# [Work instruction]
According to the Phabricator page about adding diffs to RCStream, which project did Halfak add to the task?

Page MenuHomePhabricator

Provide useful diffs to high-volume consumers of recent changes
Open, NormalPublic

Description

The diff of <parent_revision> vs. <new revision> should be added to RCStream. This will be useful for a wide range of wiki tools.

Diffs are CPU intensive, so they haven't historically been generated at the time that an edit is saved. However, tools are already sending requests to the MediaWiki API for every revision made in English Wikipedia using the RCStream. It would be very beneficial to be able to skip the additional request that causes the diff to be generated.

Given the computational complexity of generating diffs, it's expected that this will cause RCStream to lag by a few additional seconds. This would be acceptable for the applications that are currently hitting the API for diffs since they are currently delayed for the same reason. However, it might make sense to separate the Diff-RCStream from the Metadata-only-RCStream.

Save times are a potential concern here. It was also noted in conversation with Ori and Yuvi (drawing from memory) that RCStream is emitted as a post-save hook so as to not slow page save times. It seems that the diff could be generated and new RCStream events submitted via a similar post-save hook.

Event Timeline

Halfak created this task.May 23 2015, 12:55 PM
Halfak raised the priority of this task from to Needs Triage.
Halfak updated the task description. (Show Details)
Halfak added a project: Wikimedia-Stream.
Halfak added subscribers: Halfak, Afandian, yuvipanda and 2 others.

# [Supplied material]
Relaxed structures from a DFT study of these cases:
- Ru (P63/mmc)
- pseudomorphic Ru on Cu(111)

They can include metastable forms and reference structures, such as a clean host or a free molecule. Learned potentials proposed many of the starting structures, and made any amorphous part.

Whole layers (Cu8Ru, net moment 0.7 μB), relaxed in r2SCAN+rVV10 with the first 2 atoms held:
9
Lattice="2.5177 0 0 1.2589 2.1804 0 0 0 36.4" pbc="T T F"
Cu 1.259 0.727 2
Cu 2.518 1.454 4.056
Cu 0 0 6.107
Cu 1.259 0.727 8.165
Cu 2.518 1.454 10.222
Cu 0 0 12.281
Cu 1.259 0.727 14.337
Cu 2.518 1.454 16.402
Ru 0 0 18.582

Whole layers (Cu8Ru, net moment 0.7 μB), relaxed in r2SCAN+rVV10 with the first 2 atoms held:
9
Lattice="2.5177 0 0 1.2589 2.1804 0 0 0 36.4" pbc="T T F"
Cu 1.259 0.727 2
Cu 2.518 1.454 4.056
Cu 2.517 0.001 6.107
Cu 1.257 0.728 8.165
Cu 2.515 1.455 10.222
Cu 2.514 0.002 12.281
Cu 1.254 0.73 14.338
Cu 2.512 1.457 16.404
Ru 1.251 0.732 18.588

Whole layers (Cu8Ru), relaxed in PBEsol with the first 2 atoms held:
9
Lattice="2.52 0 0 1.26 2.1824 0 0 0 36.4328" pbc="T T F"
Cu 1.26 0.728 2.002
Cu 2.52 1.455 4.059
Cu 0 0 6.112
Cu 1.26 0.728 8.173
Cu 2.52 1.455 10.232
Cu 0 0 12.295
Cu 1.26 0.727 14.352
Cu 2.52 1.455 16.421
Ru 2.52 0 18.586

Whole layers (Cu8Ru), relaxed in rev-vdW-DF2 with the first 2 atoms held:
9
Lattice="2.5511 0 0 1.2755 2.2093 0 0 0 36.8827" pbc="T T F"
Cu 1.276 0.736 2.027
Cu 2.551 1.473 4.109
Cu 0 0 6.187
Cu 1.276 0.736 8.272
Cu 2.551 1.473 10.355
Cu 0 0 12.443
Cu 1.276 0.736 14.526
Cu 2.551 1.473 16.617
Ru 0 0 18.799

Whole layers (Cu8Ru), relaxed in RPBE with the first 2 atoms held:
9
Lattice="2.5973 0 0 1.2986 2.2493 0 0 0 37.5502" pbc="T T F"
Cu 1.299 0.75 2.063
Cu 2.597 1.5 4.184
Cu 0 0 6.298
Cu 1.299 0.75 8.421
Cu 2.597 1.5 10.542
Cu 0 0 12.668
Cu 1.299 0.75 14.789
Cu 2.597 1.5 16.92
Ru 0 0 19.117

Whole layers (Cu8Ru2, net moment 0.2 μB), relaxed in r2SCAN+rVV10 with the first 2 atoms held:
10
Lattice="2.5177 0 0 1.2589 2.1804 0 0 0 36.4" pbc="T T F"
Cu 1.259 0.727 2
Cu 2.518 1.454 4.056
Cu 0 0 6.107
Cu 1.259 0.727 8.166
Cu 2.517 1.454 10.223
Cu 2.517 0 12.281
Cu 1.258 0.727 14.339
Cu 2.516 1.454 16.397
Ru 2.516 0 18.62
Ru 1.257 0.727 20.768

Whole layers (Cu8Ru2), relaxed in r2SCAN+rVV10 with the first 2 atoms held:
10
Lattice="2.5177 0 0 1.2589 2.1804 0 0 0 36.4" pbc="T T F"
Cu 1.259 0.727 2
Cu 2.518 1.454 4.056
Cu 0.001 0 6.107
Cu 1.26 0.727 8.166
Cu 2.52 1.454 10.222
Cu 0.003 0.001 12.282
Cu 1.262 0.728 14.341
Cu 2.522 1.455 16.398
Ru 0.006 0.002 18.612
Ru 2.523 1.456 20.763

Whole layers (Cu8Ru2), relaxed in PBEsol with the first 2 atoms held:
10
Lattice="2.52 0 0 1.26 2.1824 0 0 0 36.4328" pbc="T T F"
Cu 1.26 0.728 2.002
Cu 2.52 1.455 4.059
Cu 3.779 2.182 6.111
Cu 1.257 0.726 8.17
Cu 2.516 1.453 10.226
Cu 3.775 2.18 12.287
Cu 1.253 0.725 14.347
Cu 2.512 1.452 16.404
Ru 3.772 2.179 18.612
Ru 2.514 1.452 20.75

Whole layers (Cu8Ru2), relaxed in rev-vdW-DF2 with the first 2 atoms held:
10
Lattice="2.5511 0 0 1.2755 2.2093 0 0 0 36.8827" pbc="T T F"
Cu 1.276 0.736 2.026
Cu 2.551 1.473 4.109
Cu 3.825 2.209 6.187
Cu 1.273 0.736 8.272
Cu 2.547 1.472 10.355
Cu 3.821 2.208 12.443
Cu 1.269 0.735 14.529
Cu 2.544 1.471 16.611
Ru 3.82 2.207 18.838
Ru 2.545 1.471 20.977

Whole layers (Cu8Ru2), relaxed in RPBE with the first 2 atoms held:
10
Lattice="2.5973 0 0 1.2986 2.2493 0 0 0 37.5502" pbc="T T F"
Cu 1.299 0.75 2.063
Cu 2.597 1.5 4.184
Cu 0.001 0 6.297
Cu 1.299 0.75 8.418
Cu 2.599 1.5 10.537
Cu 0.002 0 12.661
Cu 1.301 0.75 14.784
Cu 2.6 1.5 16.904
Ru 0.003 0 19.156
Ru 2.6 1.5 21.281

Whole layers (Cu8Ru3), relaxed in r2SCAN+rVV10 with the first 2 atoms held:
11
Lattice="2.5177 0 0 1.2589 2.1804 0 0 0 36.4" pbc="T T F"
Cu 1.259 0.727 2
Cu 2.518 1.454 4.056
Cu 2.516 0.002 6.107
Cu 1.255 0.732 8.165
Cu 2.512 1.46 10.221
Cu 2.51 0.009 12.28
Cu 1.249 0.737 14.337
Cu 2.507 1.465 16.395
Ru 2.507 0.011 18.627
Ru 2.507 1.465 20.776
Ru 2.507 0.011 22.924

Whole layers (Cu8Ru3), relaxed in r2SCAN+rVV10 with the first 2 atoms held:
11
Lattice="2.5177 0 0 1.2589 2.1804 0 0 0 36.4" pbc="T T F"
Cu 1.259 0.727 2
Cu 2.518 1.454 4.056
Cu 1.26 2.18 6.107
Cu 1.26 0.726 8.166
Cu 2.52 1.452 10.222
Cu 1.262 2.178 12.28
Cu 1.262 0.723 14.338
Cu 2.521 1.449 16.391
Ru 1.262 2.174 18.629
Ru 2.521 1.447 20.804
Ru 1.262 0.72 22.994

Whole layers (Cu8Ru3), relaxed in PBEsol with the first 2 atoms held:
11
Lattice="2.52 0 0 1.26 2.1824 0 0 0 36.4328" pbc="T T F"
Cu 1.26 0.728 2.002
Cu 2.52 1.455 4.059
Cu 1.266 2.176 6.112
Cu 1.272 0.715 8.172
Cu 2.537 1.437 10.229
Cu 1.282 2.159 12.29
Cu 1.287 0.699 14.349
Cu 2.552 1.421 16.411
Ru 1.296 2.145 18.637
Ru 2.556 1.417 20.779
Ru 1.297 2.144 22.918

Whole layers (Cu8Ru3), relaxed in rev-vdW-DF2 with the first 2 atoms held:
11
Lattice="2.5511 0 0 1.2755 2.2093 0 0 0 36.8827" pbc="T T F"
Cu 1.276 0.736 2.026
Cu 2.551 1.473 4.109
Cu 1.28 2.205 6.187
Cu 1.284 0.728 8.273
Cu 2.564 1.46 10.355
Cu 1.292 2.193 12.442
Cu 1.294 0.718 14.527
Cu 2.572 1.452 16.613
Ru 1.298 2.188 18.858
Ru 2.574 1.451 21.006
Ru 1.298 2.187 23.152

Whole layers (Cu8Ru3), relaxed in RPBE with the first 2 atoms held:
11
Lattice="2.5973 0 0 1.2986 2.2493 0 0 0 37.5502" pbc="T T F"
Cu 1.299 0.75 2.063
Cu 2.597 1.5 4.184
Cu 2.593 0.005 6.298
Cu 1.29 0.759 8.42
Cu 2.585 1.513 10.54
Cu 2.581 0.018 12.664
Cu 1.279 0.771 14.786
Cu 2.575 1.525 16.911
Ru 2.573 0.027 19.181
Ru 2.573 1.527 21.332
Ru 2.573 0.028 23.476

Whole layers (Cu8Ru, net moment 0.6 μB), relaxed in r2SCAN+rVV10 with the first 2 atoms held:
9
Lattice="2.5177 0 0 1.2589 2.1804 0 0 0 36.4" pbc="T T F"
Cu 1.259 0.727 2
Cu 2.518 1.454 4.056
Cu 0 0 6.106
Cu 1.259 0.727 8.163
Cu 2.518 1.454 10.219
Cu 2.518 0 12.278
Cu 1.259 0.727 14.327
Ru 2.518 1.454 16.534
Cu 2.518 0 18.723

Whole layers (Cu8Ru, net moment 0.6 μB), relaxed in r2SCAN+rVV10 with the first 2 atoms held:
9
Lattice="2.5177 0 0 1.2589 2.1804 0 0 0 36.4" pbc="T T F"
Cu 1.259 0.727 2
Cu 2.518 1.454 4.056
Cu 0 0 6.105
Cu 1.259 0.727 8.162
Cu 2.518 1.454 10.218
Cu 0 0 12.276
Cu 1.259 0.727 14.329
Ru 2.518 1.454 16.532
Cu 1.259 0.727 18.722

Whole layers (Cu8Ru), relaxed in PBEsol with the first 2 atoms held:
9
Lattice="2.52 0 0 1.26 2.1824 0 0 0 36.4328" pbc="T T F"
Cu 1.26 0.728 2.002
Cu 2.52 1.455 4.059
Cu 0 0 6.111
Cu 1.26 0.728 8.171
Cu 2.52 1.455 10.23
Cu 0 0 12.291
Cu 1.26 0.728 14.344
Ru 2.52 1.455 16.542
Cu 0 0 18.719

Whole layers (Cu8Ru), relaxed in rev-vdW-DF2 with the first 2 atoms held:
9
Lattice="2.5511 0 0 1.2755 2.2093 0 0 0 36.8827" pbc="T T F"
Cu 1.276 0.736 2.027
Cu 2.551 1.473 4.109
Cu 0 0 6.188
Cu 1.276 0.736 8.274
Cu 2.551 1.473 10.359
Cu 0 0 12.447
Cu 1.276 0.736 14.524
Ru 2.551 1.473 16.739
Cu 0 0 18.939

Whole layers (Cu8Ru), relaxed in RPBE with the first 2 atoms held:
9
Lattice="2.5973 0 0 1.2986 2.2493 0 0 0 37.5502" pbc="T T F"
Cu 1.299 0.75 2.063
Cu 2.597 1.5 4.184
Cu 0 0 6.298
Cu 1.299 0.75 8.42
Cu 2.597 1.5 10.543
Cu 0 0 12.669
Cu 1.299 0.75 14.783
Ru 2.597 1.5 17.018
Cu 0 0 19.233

==

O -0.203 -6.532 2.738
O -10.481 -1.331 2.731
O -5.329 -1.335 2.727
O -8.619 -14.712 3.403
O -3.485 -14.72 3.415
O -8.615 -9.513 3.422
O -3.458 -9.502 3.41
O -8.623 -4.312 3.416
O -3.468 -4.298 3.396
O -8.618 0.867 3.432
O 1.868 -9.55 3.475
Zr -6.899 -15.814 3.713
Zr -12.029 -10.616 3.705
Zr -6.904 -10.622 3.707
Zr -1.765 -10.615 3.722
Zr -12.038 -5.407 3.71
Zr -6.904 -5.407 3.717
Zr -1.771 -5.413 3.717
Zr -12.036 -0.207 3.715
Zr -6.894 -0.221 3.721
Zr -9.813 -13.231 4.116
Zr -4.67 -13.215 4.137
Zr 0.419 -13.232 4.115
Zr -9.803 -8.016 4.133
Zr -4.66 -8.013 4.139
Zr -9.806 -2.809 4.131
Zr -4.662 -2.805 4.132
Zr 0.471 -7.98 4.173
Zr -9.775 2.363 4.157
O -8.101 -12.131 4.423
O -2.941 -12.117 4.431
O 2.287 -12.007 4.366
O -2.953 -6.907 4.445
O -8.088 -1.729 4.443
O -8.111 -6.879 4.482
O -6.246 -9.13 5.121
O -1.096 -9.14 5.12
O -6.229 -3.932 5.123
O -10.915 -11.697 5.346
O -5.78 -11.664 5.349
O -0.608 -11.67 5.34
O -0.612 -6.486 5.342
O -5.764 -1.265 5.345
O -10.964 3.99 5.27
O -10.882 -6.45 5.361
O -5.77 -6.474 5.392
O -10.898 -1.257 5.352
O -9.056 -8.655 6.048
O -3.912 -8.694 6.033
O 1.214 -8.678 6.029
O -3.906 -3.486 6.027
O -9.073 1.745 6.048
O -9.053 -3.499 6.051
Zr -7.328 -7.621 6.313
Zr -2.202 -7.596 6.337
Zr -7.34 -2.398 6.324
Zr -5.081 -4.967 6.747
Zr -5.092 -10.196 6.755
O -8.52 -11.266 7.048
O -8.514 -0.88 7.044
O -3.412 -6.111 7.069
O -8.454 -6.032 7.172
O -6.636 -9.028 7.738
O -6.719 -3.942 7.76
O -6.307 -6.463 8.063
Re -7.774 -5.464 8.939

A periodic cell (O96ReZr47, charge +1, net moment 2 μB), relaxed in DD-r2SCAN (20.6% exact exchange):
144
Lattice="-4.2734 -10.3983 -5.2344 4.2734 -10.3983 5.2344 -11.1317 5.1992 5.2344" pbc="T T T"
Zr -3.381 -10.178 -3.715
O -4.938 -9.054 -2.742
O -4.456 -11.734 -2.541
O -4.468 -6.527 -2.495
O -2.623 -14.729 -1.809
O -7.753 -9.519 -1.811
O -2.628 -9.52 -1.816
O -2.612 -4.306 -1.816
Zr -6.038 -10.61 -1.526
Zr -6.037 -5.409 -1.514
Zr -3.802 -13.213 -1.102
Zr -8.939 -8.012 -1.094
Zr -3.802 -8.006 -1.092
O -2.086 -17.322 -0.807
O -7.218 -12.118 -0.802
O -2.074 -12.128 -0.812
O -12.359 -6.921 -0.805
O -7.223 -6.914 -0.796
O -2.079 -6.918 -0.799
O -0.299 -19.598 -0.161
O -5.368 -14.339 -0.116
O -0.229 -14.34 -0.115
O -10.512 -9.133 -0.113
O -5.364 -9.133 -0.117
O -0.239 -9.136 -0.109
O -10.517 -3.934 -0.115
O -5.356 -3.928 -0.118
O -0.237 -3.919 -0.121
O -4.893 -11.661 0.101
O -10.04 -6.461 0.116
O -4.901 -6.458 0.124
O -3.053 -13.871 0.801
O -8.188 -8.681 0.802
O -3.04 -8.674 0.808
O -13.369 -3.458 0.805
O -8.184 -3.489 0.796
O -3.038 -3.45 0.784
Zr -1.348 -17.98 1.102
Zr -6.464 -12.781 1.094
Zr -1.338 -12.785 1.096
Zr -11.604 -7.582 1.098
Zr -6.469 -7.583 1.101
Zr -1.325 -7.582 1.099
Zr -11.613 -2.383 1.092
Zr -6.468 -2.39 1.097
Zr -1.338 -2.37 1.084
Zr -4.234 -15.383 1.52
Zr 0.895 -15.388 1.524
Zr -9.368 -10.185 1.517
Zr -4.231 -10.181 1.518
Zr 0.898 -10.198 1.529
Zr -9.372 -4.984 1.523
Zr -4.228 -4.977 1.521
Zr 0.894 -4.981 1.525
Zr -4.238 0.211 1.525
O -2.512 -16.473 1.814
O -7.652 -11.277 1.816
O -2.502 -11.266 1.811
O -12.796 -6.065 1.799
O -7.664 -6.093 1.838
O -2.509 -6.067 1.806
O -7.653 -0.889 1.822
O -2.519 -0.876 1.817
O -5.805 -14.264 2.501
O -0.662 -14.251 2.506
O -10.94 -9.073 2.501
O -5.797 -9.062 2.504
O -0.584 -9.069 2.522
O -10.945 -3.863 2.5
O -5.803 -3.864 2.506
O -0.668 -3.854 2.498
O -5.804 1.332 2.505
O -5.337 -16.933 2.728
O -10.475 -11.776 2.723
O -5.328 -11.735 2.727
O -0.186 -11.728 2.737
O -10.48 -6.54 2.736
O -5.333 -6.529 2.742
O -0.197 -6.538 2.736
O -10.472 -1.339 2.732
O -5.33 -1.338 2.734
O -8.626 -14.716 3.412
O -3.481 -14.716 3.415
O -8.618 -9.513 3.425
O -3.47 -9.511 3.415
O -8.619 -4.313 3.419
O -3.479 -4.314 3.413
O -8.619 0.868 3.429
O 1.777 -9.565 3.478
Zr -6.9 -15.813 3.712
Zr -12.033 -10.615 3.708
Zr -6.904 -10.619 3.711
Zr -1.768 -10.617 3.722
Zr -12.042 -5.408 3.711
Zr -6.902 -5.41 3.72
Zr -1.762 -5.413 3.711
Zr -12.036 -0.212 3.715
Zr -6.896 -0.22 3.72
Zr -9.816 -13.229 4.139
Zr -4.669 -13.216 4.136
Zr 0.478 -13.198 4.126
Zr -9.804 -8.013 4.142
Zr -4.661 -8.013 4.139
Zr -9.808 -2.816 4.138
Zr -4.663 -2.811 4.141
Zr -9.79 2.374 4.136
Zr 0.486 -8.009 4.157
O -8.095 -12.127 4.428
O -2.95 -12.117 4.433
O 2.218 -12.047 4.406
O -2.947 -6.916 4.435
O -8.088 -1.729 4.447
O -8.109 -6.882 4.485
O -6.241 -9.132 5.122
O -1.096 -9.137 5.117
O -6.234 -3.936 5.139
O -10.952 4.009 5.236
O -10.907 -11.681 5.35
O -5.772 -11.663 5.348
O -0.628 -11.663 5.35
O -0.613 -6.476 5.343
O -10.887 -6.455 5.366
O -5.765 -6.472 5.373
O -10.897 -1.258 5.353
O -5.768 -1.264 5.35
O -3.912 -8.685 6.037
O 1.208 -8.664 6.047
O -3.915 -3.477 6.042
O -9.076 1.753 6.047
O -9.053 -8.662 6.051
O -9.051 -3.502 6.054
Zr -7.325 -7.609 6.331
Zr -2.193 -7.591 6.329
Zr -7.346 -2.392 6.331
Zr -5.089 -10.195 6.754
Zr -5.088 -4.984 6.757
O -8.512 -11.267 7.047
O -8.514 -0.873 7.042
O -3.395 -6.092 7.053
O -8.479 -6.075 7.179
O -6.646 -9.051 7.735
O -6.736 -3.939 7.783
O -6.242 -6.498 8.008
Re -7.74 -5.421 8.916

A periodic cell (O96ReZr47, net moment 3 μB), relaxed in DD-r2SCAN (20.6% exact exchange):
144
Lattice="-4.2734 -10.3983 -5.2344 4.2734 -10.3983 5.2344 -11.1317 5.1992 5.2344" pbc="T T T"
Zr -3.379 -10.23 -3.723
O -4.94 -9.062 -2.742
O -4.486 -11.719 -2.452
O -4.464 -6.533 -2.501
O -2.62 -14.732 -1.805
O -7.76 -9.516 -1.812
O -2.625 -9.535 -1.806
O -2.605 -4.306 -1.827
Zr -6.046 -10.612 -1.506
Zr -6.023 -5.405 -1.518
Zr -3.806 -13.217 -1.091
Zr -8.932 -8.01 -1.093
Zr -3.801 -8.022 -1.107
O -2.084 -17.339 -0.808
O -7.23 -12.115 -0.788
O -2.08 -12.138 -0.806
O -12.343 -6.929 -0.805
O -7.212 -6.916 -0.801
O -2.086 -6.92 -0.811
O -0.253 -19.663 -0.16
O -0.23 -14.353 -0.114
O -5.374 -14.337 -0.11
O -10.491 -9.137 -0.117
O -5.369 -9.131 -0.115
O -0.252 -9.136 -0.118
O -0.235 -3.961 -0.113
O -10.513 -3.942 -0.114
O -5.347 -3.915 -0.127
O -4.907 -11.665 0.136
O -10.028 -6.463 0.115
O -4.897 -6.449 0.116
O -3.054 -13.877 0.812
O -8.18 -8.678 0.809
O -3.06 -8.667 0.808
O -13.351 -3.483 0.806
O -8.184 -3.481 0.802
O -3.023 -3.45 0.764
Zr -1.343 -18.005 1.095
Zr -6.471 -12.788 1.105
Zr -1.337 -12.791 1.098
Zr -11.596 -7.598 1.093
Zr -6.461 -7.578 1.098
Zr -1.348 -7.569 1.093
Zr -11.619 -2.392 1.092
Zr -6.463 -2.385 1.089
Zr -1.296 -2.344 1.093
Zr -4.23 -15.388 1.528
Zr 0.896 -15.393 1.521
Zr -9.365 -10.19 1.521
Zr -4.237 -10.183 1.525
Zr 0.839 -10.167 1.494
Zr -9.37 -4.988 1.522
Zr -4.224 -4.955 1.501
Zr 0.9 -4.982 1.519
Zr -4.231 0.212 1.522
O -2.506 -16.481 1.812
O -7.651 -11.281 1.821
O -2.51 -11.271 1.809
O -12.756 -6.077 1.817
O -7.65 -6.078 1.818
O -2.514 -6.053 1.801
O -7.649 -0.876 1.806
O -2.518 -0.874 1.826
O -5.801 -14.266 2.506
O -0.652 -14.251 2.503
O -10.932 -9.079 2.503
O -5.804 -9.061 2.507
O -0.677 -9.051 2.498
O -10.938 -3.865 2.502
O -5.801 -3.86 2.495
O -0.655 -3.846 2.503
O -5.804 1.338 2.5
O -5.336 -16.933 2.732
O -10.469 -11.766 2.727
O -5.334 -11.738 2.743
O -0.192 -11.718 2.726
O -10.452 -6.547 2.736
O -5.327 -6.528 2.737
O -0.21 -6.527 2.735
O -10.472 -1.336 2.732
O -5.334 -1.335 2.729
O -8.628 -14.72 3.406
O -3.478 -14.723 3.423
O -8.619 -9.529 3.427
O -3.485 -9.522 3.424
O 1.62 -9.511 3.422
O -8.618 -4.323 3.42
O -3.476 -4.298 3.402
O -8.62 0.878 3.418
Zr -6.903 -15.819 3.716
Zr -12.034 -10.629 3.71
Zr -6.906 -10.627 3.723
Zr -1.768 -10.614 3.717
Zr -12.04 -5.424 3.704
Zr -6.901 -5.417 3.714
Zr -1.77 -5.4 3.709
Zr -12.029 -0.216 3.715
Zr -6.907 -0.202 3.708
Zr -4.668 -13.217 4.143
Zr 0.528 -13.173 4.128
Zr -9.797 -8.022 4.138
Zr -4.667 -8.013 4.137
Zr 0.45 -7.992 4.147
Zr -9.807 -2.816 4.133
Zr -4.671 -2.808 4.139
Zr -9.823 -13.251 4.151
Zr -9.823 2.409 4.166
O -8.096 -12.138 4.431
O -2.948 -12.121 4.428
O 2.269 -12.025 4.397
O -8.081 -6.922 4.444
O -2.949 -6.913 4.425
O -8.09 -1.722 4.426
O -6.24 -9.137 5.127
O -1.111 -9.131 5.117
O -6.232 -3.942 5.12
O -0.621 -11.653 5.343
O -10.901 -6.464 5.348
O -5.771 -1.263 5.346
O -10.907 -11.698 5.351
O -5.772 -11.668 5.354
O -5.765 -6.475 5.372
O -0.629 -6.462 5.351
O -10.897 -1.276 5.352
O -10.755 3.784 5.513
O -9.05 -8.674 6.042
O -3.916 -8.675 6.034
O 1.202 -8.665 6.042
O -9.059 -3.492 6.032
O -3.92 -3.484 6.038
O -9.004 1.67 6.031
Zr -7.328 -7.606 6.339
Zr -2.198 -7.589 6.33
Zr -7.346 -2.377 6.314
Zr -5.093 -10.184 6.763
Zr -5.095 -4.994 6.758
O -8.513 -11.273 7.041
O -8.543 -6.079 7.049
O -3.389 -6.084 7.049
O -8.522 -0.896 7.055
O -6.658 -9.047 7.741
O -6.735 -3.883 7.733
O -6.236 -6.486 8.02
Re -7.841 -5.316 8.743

# [Final answer]
Wikimedia-Stream